■ Task statement: Word for word, set down every line of the entries below from the line with "Au2I4KTl & I222" to the line with "Ni4AgGa (Cmmm) |", including both, and no other line.

■ Material provided:

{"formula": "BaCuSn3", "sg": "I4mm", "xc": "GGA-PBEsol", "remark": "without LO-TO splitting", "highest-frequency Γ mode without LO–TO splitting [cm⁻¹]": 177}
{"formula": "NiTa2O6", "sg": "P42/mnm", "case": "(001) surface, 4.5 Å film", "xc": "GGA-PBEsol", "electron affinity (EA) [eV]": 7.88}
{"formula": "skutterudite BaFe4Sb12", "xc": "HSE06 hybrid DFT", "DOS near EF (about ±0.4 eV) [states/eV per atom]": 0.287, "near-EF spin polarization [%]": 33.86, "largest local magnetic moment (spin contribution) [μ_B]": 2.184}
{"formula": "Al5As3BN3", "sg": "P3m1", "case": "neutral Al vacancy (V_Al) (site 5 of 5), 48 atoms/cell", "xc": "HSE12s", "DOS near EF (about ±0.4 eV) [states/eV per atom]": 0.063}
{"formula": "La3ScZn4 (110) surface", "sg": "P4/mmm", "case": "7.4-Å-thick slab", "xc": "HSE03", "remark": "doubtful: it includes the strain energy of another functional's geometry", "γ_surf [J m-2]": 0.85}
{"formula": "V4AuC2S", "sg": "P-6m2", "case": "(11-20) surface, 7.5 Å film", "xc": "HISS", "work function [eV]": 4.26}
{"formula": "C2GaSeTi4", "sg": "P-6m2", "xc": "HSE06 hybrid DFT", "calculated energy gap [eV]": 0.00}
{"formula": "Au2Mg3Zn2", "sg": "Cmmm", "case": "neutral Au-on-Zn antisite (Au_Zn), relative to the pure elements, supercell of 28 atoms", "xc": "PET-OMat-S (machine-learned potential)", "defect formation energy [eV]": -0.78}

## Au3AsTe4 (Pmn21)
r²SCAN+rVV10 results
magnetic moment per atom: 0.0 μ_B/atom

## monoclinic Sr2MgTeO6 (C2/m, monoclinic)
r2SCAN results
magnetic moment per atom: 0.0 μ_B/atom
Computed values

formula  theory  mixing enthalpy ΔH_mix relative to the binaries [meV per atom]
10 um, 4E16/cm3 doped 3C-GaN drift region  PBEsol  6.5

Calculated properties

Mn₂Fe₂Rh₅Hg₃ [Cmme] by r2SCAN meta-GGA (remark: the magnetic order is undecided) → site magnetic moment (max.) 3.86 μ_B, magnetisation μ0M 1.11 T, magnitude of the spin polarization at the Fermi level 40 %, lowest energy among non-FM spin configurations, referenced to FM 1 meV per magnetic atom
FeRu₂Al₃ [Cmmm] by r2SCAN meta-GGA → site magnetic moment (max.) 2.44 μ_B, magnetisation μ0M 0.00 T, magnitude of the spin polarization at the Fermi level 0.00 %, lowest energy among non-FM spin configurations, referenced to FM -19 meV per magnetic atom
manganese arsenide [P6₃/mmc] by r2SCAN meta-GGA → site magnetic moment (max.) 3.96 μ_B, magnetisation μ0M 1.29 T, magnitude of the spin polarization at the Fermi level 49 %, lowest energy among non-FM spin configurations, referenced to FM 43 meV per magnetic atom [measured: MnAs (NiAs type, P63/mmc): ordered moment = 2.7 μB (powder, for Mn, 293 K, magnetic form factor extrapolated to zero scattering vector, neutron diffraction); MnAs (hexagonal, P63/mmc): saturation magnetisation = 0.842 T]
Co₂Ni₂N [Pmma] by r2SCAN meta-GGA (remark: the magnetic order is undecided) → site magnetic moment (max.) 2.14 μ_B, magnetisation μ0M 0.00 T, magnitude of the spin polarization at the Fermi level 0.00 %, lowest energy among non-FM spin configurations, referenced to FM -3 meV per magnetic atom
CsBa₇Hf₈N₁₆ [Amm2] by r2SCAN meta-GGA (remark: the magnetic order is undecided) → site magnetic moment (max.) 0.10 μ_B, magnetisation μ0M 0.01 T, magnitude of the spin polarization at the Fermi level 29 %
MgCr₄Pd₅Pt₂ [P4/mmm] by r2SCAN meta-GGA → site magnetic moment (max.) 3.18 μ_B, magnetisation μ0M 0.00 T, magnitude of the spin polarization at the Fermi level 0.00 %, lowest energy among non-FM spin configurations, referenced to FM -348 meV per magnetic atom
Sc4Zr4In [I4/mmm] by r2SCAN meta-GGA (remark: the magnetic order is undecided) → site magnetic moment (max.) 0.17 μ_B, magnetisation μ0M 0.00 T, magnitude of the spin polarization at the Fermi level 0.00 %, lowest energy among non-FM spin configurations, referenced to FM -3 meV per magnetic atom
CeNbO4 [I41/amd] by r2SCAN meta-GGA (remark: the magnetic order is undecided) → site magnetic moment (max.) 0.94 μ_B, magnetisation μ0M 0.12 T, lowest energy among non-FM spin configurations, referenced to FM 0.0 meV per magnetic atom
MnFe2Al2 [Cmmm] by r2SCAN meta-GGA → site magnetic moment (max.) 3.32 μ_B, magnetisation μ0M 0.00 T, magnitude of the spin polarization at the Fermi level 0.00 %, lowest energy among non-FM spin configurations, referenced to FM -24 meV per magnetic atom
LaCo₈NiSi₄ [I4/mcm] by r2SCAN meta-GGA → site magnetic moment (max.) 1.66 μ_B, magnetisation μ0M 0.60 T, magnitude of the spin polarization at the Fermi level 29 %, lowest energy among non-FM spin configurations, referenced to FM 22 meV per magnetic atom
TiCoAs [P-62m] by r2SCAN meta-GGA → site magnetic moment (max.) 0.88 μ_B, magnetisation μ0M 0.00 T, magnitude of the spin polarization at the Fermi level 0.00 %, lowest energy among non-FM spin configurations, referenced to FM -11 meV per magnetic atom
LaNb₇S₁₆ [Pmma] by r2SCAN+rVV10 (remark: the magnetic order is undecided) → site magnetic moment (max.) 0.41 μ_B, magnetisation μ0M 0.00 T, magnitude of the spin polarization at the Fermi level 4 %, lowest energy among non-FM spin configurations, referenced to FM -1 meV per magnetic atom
==
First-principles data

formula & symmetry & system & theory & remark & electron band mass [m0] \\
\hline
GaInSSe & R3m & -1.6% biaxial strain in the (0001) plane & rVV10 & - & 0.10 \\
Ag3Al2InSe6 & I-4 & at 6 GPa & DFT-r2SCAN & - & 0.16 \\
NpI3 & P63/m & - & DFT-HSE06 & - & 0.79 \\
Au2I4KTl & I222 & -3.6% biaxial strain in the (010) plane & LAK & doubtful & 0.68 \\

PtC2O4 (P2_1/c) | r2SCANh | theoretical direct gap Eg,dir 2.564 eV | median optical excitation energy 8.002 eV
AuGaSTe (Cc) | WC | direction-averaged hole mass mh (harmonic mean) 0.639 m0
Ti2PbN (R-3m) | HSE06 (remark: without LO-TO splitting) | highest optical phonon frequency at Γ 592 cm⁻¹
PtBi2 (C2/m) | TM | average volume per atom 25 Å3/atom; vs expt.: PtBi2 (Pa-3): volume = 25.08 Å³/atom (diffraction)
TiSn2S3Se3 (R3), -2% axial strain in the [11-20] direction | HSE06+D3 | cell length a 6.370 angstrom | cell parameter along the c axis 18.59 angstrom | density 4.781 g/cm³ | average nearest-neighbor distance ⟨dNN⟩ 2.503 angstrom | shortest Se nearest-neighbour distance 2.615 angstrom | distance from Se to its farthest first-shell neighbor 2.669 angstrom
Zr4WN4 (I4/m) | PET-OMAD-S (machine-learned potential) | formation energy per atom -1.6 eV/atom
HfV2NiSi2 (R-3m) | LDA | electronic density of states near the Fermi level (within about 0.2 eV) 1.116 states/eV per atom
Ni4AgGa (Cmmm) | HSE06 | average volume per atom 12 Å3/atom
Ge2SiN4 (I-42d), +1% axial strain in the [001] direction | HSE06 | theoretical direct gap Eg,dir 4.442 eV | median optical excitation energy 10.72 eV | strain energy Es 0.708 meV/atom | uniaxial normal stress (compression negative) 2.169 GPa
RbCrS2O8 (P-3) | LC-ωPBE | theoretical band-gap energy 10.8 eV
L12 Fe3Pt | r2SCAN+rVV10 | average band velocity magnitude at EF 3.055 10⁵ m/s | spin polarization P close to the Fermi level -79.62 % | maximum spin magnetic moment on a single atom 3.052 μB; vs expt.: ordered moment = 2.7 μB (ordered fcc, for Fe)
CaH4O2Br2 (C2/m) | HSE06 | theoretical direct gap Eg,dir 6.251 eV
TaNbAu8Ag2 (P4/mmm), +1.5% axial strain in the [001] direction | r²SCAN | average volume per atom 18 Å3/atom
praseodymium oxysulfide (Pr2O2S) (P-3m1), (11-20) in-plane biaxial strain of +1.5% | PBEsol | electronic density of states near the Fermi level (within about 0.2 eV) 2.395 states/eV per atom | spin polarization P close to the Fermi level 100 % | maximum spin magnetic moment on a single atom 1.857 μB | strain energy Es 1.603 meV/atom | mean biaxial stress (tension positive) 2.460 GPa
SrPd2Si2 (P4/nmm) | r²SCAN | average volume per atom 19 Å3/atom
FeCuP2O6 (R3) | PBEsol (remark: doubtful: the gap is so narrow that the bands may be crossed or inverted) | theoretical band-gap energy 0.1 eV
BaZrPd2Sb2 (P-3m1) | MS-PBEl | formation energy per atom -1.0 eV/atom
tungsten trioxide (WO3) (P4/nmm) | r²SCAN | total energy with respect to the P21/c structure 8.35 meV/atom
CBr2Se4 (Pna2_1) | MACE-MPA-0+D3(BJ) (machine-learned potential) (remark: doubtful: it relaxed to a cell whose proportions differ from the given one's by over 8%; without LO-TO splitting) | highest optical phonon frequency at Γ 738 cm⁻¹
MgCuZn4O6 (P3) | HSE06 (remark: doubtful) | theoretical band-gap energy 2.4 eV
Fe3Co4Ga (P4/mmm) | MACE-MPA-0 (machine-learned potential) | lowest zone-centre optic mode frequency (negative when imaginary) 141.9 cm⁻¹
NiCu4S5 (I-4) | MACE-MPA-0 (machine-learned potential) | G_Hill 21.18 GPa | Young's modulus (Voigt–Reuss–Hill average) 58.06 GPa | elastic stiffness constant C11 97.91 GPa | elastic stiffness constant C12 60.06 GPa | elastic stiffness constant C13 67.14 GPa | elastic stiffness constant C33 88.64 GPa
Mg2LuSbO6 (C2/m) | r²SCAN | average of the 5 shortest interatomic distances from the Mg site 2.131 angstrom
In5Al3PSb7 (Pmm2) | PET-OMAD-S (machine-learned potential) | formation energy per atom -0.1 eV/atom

■ Exercise solution:
Au2I4KTl & I222 & -3.6% biaxial strain in the (010) plane & LAK & doubtful & 0.68 \\

PtC2O4 (P2_1/c) | r2SCANh | theoretical direct gap Eg,dir 2.564 eV | median optical excitation energy 8.002 eV
AuGaSTe (Cc) | WC | direction-averaged hole mass mh (harmonic mean) 0.639 m0
Ti2PbN (R-3m) | HSE06 (remark: without LO-TO splitting) | highest optical phonon frequency at Γ 592 cm⁻¹
PtBi2 (C2/m) | TM | average volume per atom 25 Å3/atom; vs expt.: PtBi2 (Pa-3): volume = 25.08 Å³/atom (diffraction)
TiSn2S3Se3 (R3), -2% axial strain in the [11-20] direction | HSE06+D3 | cell length a 6.370 angstrom | cell parameter along the c axis 18.59 angstrom | density 4.781 g/cm³ | average nearest-neighbor distance ⟨dNN⟩ 2.503 angstrom | shortest Se nearest-neighbour distance 2.615 angstrom | distance from Se to its farthest first-shell neighbor 2.669 angstrom
Zr4WN4 (I4/m) | PET-OMAD-S (machine-learned potential) | formation energy per atom -1.6 eV/atom
HfV2NiSi2 (R-3m) | LDA | electronic density of states near the Fermi level (within about 0.2 eV) 1.116 states/eV per atom
Ni4AgGa (Cmmm) | HSE06 | average volume per atom 12 Å3/atom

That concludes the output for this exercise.